Friday, October 25, 2013
LIFE WITHOUT PRINCIPLE (2011) - Johnnie To
What if Pulp Fiction was set during the 2008 financial market collapse? Better yet, what if it was set in China during a fictional 2010 collapse?
That's the gist of this To ensemble drama, which takes a page from other interwoven, state-of-the-nation narratives (Crash, Babel, etc.) and ends up with middling results. Here, the crux around which everything spins is not a glowing briefcase (though a satchel full of yuan does play a prominent role) but the stock market itself. A struggling bank employee tries to pad her failing sales records shilling dicey, high-risk investments. A henpecked cop whose wife wants him to commit to a new apartment juggles a murder case with multiple downsized players. A low-level mob collector with ever-blinking eyes gets cash, loses it, gets it, decides to learn how to play the market.
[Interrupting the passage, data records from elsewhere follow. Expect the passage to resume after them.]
Surrogate-model predictions

- alpha-calcium fluoride, Cu–Co defect pair (Cu_i–Co_i): ML-predicted HSE E_bind for (Co_i–Cu_i)•••• from Co_i•• + Cu_i•• (isolated defects minus complex) -1.16 eV
- zinc-blende gallium arsenide, Ni–S defect pair (Ni_i–S_As): ML-HSE E_bind for (S_As–Ni_i)• from S_As• + Ni_i× (isolated defects minus complex) 0.09 eV
- HfO2 (space group Pca21), C on O's site next to S on O's site: ML-HSE E_bind for (C_O–S_O)′′′′ from C_O′′ + S_O′′ (isolated defects minus complex) 0.01 eV
- zinc-blende gallium antimonide (space group F-43m), migration of the Zr_Ga–V_Ga pair, q = +1: surrogate r²SCAN migration barrier 1.91 eV
- 4H-silicon carbide, complex of a H interstitial defect and vanadium substituting for C: ML-estimated HSE (remark: shallow levels aren't counted) (+2/0) transition level above the valence band 1.22 eV
- hexagonal lanthanum oxide (space group P-3m1), Mo–Ga defect pair (MoLa–GaLa): surrogate HSE E_bind for (Ga_La–Mo_La)′′ from Ga_La′′ + Mo_La× (isolated defects minus complex) 0.37 eV
- corundum alumina (space group R-3c), interstitial Ag diffusion, q = 0: surrogate r²SCAN migration barrier 1.25 eV
- InGaZnO4 (space group P2/m), B on Zn's site next to Na on Ga's site, an ordered alloy: surrogate HSE E_bind for Fermi energy at the valence band edge (isolated defects minus complex) 0.63 eV
- α-tin monoxide, F–Fe defect pair (F_i–Fe_Sn): ML-predicted HSE (remark: shallow levels aren't counted) (0/-1) acceptor level below the conduction band 0.07 eV
- BeO (space group P63mc), Zr migration by the vacancy mechanism, wurtzite, on Be's site, paired with a vacancy of Be, charge 0: estimated HSE migration barrier 2.47 eV
- wurtzite zinc oxide (space group P63mc), migration of the Si_O–V_O pair, q = 0: ML-r²SCAN migration barrier 2.17 eV
- diamond-cubic carbon (space group Fd-3m), migration of the Fe_C–V_C pair, q = 0: ML-predicted r²SCAN migration barrier 8.1 eV
- anatase titanium dioxide, complex of a vanadium interstitial defect and C substituting for Ti: ML-HSE E_bind for (C_Ti–vanadium_i)′ from C_Ti× + vanadium_i× + e⁻ (isolated defects minus complex) 1.36 eV
- zinc-blende aluminum arsenide, Cu–Lu defect pair (Cu_i–Lu_Al): surrogate HSE E_bind for Fermi energy at mid-gap (isolated defects minus complex) 0.21 eV
- zinc-blende cadmium telluride (space group F-43m), migration of the O_Te–V_Te pair, q = 0: surrogate r²SCAN migration barrier 1.68 eV
- low quartz (silica), Fe–P defect pair (Fe_i–P_Si): estimated HSE E_bind for Fermi energy at the valence band edge (isolated defects minus complex) -2.21 eV
- cubic boron nitride, Sn–S defect pair (SnB–SN): estimated HSE E_bind for (S_N–Sn_B)•• from S_N• + Sn_B• (isolated defects minus complex) -1.63 eV
- diamond cubic Si (space group Fd-3m), Au on Si's site next to interstitial N: ML-estimated HSE E_bind for (Au_Si–N_i)• from Au_Si× + N_i• (isolated defects minus complex) 1.1 eV
- Si2N2O (space group Cmc21), Mo migration by the interstitial mechanism, orthorhombic, charge +1: ML-HSE migration barrier 0.54 eV
- rutile tin dioxide, Sr–Ga defect pair (SrSn–GaO): ML-predicted HSE (remark: shallow levels aren't counted) (+1/-1) transition level above the valence band 2.69 eV
- CuAu-I ordered In0.5Ga0.5As (space group P-4m2), vacancy–N defect pair (VGa–NAs), ordered alloy structure: ML-estimated HSE (remark: shallow levels aren't counted) (-1/-2) double acceptor level above the valence band 0.25 eV
- β-silicon nitride (space group P63/m), O–Mn defect pair (O_i–Mn_Si): ML-HSE E_bind for (Mn_Si–O_i)′′′′ from Mn_Si′′ + O_i′′ (isolated defects minus complex) -1.29 eV
- HfSiO4 (space group I41/amd), W migration by the interstitial mechanism, zircon-type, charge 0: ML-estimated r²SCAN migration barrier 1.18 eV
- Ge (space group Fd-3m), W migration by the interstitial mechanism, diamond-cubic, charge +2: surrogate r²SCAN migration barrier 1.22 eV
- m-zirconia, F–Ba defect pair (F_i–Ba_Zr): estimated HSE E_bind for (Ba_Zr–F_i)′ from Ba_Zr× + F_i′ (isolated defects minus complex) 1.86 eV
- zinc-blende boron arsenide, Se–Ga defect pair (SeAs–GaB): surrogate HSE E_bind for Fermi energy at the conduction band edge (isolated defects minus complex) 0.32 eV
- rock-salt magnesium oxide (space group Fm-3m), interstitial Co diffusion, q = +2: ML-estimated r²SCAN migration barrier 0.58 eV
- argutite (germanium dioxide), Cr–F defect pair (Cr_i–F_O): ML-predicted HSE (remark: shallow levels aren't counted) (+3/+2) triple donor level below the conduction band 1.55 eV
- SiGe (space group F-43m), Cr migration by the interstitial mechanism, ordered zinc-blende, charge +3: ML-r²SCAN migration barrier 1.26 eV
- cubic ceria, Na–Ca defect pair (NaCe–CaCe): ML-predicted HSE (remark: shallow levels aren't counted) (-3/-5) transition level above the valence band 1.79 eV
- cubic Y2O3 (space group Ia-3), C on O's site next to interstitial H: ML-predicted HSE (remark: shallow levels aren't counted) (+7/+5) transition level above the valence band 1.08 eV
- wurtzite gallium nitride, O–Ba defect pair (ON–BaGa): ML-predicted HSE E_bind for (Ba_Ga–O_N)•• from Ba_Ga• + O_N• (isolated defects minus complex) 0.45 eV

Machine-learning estimates, not calculations

estimated HSE06 run on bulk hexagonal BN, nearest-neighbor pair of a Fe interstitial and a Si atom occupying a B site finished: reaction energy gain for Si_B(+1) + Fe_i(+1) → Si_B–Fe_i(+2) = -0.93 eV
estimated HSE06 run on HfZrO4 (Pc), Co at an interstitial site directly beside interstitial Co, an ordered alloy finished: binding energy (positive if they attract) (Fermi level at the conduction band's bottom) = 0.5 eV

Though To's narrative is needlessly tricky at times, his message is pretty mundane: Mindless pursuit of money only brings misfortune. Yeah, tell that to the big bank CEOs that made out like bandits a few years ago. The cop story and mafia goon story are relatively disposable, nothing you haven't seen before. Where To nails the panicked tenor of the times is in the corporate office scenes, specifically a very queasy one involving his put-upon bank employee selling a desperate older retiree (see above) a worthless, high-risk stock. Watching her recite the bank's torturous disclaimer while recording the old woman's responses, stopping the tape and starting over from the beginning every time she asks a question and doesn't respond "I understand completely," is like watching a coming train wreck in slow motion. It's enough to make you want to hit the ATM immediately, pull out all you've got, stuff it under the mattress.